Exercise instructions: The reflection on checking the time, given below, says what racism is about in the sentence that opens with "It was racism". List every ground for judging another human that this sentence names after the words "not because of what they do".

Excerpt:

══════════

On Checking the Time and Climbing Mountains
The Rev. Dr. Terry Hidichuk

 

 

It was a day like most days,
that summer when I went running.
I left my home in sunny South St. Vital where all the houses are made of ticky tacky and they look all the same and all of our children are above average.

 

As I came to the corner, I saw a man walking in the opposite direction.
He was dressed differently than those of us in the neighbourhood.
Shabbily.
Old orange sweat pants.
Green Jacket that didn’t match.
His hair was long, tied in a ponytail.
He looked out place.
He was Indigenous.

 

I checked my watch.
I wanted to know what time I saw him, in case there was trouble in paradise while I was gone.

 

Oh, I can tell that story and easily interpret the act of checking my watch
As protecting my neighbourhood.
As being observsent
Even being a good citizen.

 

But that would be shading a certain kind of truth.
The act of checking my watch.
Was involuntary.
I did it without thinking.
At least not at any conscious level.
Later that evening as I reflected on the day, I thought about checking the watch and re-confirmed a dark corner where I live and breathe.
I checked my watch, because he was First Nations and there are no First Nations in sunny South St. Vital where all the houses are made of ticky tacky and they all look just the same and all of our children are above average.
I checked my watch because the man was out place and I was afraid he might damage my property.
I did it because at some deep unconsious place where the ghoulies and ghosties jump around,
I am afraid of those who are different.
At some place, just below the surface of my Canadian politeness, I am colonizer or in bed with the colonizer’s.
And that is where my racism begins and that it is the place from which I looked at my watch and took note of the time.
It was 8 minutes past four in the afternoon.

 

It was racism…especially if racism is about one human being judging another human not because of what they do but because the their ethnic origin, or class or religion.

 

But Christians call it something else
We call it sin.

══════════

Records:
First-principles data

At the strained cells' levels (r2SCAN, without spin-orbit coupling) level, orthorhombic Sr3In2P4 (Pnnm, No. 58) (temperature: 600, bands: hse06, carriers: electrons, doping: 19) shows a CBM deformation potential E_def of 2.6 eV.
According to HSE06 hybrid DFT, hexagonal HfMoN2 (P63/mmc, No. 194) has a formation energy from the elements of -0.7 eV atom⁻¹.
According to HSE06 hybrid DFT, rhombohedral SmZnPO (R-3m, No. 166) has an aa component of the lattice thermal conductivity tensor at room temperature (phonon Boltzmann equation, DFT-HSE06) of 9.84 W/m-K, a lattice contribution to the thermal conductivity along b at room temperature (Boltzmann transport, HSE06 hybrid functional) of 9.84 W/m-K, a lattice part of the thermal conductivity parallel to c at room temperature (Boltzmann transport theory, HSE06 hybrid DFT) of 5.47 W/m-K, a κ-weighted median phonon MFP (HSE06, BTE, 300 K) of 71.3 nm, an average isotopically pure lattice thermal conductivity at room temperature (BTE, HSE06) of 8.67 W/m-K and a 4-phonon scattering normalised by total scattering for heat-transporting modes at room temperature (phonon Boltzmann equation, HSE06 hybrid DFT) of 6.2 %.
According to r2SCAN meta-GGA, monoclinic Sc4O4SeS2 (Pc, No. 7) has a magnetic moment of 0.0 Bohr magnetons per atom.
According to r2SCAN meta-GGA, the (100) surface of orthorhombic MgZr8 (Cmcm, No. 63) has a surface formation energy of 1.6 J m-2.
According to HSE06 hybrid DFT, tetragonal Ga2TeSe2 (I41md, No. 109) has a theoretical minimum direct band gap of 2.56 eV and a theoretical fundamental gap including spin–orbit effects of 2.20 eV.
According to r2SCAN+rVV10, the (10-1) surface of X2-scandium oxyorthosilicate has a valence band maximum below the vacuum level of 7.6 eV.
According to phonons alone in r2SCAN, at 300 K, orthorhombic LaGeSb (Cmcm, No. 63) has an electron mean free path λ at room temperature (r2SCAN) of 10.7 nm.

Simulation summary

Ca3PtPd2Ni6 (C2/m), Au substituting for Ni, 1 in 18
functional: PBEsol
remark: doubtful: it relaxed to a cell whose proportions differ from the given one's by over 8%
DOS within ~0.4 eV of EF: 0.943 states/eV per atom
degree of spin polarisation around EF: -18.07 %
net spin magnetization integrated over the cell: 4.716 μB
largest atomic spin magnetic moment: 0.297 μB

Ti4Ga3 (Cmmm)
functional: HSE06
DOS within ~0.4 eV of EF: 0.350 states/eV per atom

Sr3Ca5 (R-3m), neutral calcium vacancy defect (site 1 of 3), supercell size: 32 atoms
functional: PBEsol
DOS within ~0.4 eV of EF: 1.259 states/eV per atom

SrNi2Ge (P63/mmc), neutral Ni-on-Ge antisite, 32-atom cell
functional: LDA
DOS within ~0.4 eV of EF: 0.672 states/eV per atom

Ge2Si5C (P3m1), silicon-site gallium (site 3 of 5), 20% Ga doping
functional: WC
DOS within ~0.4 eV of EF: 0.163 states/eV per atom

Nb6FeSn (Pm-3), tin-site lead, 1/4 substitution
functional: r2SCAN
remark: doubtful: the cells may be in different spin or electronic states, so their differences needn't come from the stated change
DOS within ~0.4 eV of EF: 0.930 states/eV per atom

MnFeGe (Pnma), Si substituting for Ge, 12.5% Si
functional: PBEsol
DOS within ~0.4 eV of EF: 0.592 states/eV per atom
degree of spin polarisation around EF: -42.52 %
net spin magnetization integrated over the cell: 38.67 μB
largest atomic spin magnetic moment: 2.930 μB

CrMn2Co (P4/mmm), neutral antisite manganese on the cobalt sublattice, supercell size: 32 atoms
functional: r2SCAN
remark: doubtful
DOS within ~0.4 eV of EF: 0.299 states/eV per atom
degree of spin polarisation around EF: 54.50 %
net spin magnetization integrated over the cell: 44.02 μB
largest atomic spin magnetic moment: 3.798 μB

Computed values

Q: What does r²SCAN give for K2Na2CdSbAs (#160)?
A: The formation enthalpy is -0.49 eV/atom.

Q: What does r²SCAN give for InTi3N3 (#47)?
A: The density is 5.98 g/cm3, the E_hull (compound itself excluded from the hull) is 21 meV/atom, the atomization energy per atom is 6.05 eV/atom and the DOS at the Fermi level is 0.42 per eV per atom.

Task: estimate the r²SCAN result for Fe2Co2Rh (#166).
Answer: highest magnetic moment on any atom 3.08 μB, saturation magnetic polarisation J_s 2.06 T, Fermi-level spin polarization magnitude 45 % and energy change from FM to the most stable non-FM ordering 205 meV per magnetic atom

Task: estimate the r²SCAN result for MnFe2CoPt4 (#123).
Answer: formation enthalpy -0.39 eV/atom

Q: What does r²SCAN+rVV10 give for ZrTiWS7 (#51)?
A: The formation enthalpy is -1.07 eV/atom.

Task: estimate the r²SCAN+rVV10 result for ZnTi2GeS6 (#6).
Answer: V/N 19.7 A^3/atom

Q: What does r²SCAN give for TbInZrS5 (P21/c) (remark: 4f levels left out)?
A: The calculated E_gap is 1.19 eV.

Q: What does r²SCAN+U give for MnFeBO4 (#62)?
A: The density is 4.46 g/cm3 and the E_hull (compound itself excluded from the hull) is 26 meV/atom.

Task: estimate the r²SCAN+rVV10 result for Mg2(SO4)S (#13).
Answer: calculated lowest direct bandgap 3.72 eV

Task: estimate the r²SCAN result for Sr5O3 (P4/nmm).
Answer: density 3.71 g/cm3, E_hull (compound itself excluded from the hull) 42 meV/atom, atomization energy per atom 4.38 eV/atom and DOS at the Fermi level 0.16 per eV per atom

Q: What does r²SCAN give for ZnMoN2 (#186)?
A: The formation enthalpy is -0.43 eV/atom.

Q: What does r²SCAN give for Ba2FeCoZn2As4 (#115)?
A: The bulk elastic modulus is 58 GPa.

Q: What does r²SCAN give for CaCo3O6 (#63)?
A: The modulus of elasticity in shear is 70 GPa and the Young's modulus is 178 GPa.

Q: What does r²SCAN give for ZrSi3 (#51)?
A: The formation enthalpy is -0.19 eV/atom.

Q: What does r²SCAN+rVV10 give for MgSiAs2 (magnesium silicon arsenide) (#33)?
A: The density is 3.60 g/cm3, the E_hull (compound itself excluded from the hull) is -17 meV/atom and the atomization energy per atom is 3.59 eV/atom.

Q: What does r²SCAN+U give for Li2Ni5MnO8 (#91)?
A: The modulus of elasticity in shear is 96 GPa and the Young's modulus is 243 GPa.

Task: estimate the r²SCAN result for the (130) face of ClF5 (chlorine pentafluoride) (#79) (remark: perhaps lowered by a distortion).
Answer: γ_surf 0.01 J m-2

Task: estimate the HSEsol result for Cs4PtAu2 (#122).
Answer: total magnetic moment per atom 0.00 Bohr magnetons per atom

Q: What does r²SCAN give for Fe11Co2Pd3 (#221)?
A: The V/N is 12.5 A^3/atom.

Q: What does r²SCAN+rVV10 give for Co2GaTaS6 (P3m1) (remark: the magnetic order is undecided)?
A: The highest magnetic moment on any atom is 0.58 μB, the saturation magnetic polarisation J_s is 0.03 T, the Fermi-level spin polarization magnitude is 83 % and the energy change from FM to the most stable non-FM ordering is 2 meV per magnetic atom.

Task: estimate the r²SCANh result for Li2FeF4 (#55) (remark: the magnetic order is undecided).
Answer: total magnetic moment per atom 0.00 Bohr magnetons per atom

Q: What does r²SCAN give for Sr2LaY3Bi2Se12 (#7)?
A: The total magnetic moment per atom is 0.00 Bohr magnetons per atom.

Task: estimate the r²SCAN+U result for NaNiRuO4 (#26).
Answer: density 5.64 g/cm3, E_hull (compound itself excluded from the hull) 16 meV/atom and DOS at the Fermi level 0.10 per eV per atom

Task: estimate the r²SCAN+rVV10 result for Zn5Te3Se2 (C2).
Answer: calculated lowest direct bandgap 1.70 eV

══════════

Response box: The grounds named are ethnic origin, class and religion.